In 2015, the General Store closed again in order to tackle structural renovations and enhancements. It reopened in the Spring of 2016 as a warm and inviting meeting place for locals, a convenient venue for hotel guests and tourists, and a rest stop for cyclists and hikers making their way along the towpath and local roads and trails.

The Lumberville-Raven Rock Bridge is a walking bridge that connects Lumberville to Bull’s Island, NJ. Originally built in 1856, the wooden covered bridge had four timber spans crossing the Delaware River. The bridge incurred damage from the flood of 1903 and by 1944, it had grown unsafe for vehicles and was condemned.

Today this unique pedestrian bridge serves as one of the most popular tourist attractions in the area.

Opened in 1832, the 60-mile canal spans from Easton to Bristol. It was built to carry anthracite, cement, limestone, and lumber from northeast Pennsylvania down to Philadelphia. The canal gave Lumberville access to hard coal to burn to produce the steam that drove the mills. It also had a low-cost means to move agricultural and manufactured wares to market.

Around the time of the American Civil War, the canal transported over 3,000 mule-drawn barges carrying more than one million tons of coal per year. Over time, traffic on the canal decreased as freighters started to prefer the railroads, and the canal was deeded to the Commonwealth of Pennsylvania in 1931.

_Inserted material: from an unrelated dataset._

Simulation summary

Within DFT-r2SCAN, the (010) surface of CoPt2Ni3 (Cm) (5.3 Å film) (remark: doubtful: the cells may differ in a second way, such as a distortion that only some of them made, so their differences needn't come from the stated change) is found to have a distance between the top and bottom atomic planes of the slab of 4.213 angstrom and a shortest interatomic distance of 2.260 angstrom.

In 1933 the Delaware Valley Protective Association (DVPA) was founded to protect the canal as a historical asset. In 1983 the Friends of the Delaware Canal was formed to ensure that the towpath and canal remain useable.

  • Quaker poet and abolition advocate John Greenleaf Whittier called Lumberville home from 1839 to 1840.
  • Culinary queen Julia Child married her husband Paul in Lumberville on September 1, 1946.
  • Lumberville Historic District was placed on the National Register of Historic Places in 1984.
  • The Black Bass Hotel was placed on the National Register of Historic Places in 2013.
  • The Delaware Canal was listed on the National Register of Historic Places in 1974 and in 1978 was designated a National Historic Landmark.
  • The Delaware and Lehigh Navigation Canal National Heritage Corridor (between Wilkes-Barre and Bristol) was established by the US Congress and signed into law by President Regan in 1988.
  • In 1995, Scenic America – a conservation organization based out of Washington, DC – named the Delaware Scenic Drive (River Road) as one of America’s 10 Most Scenic Byways.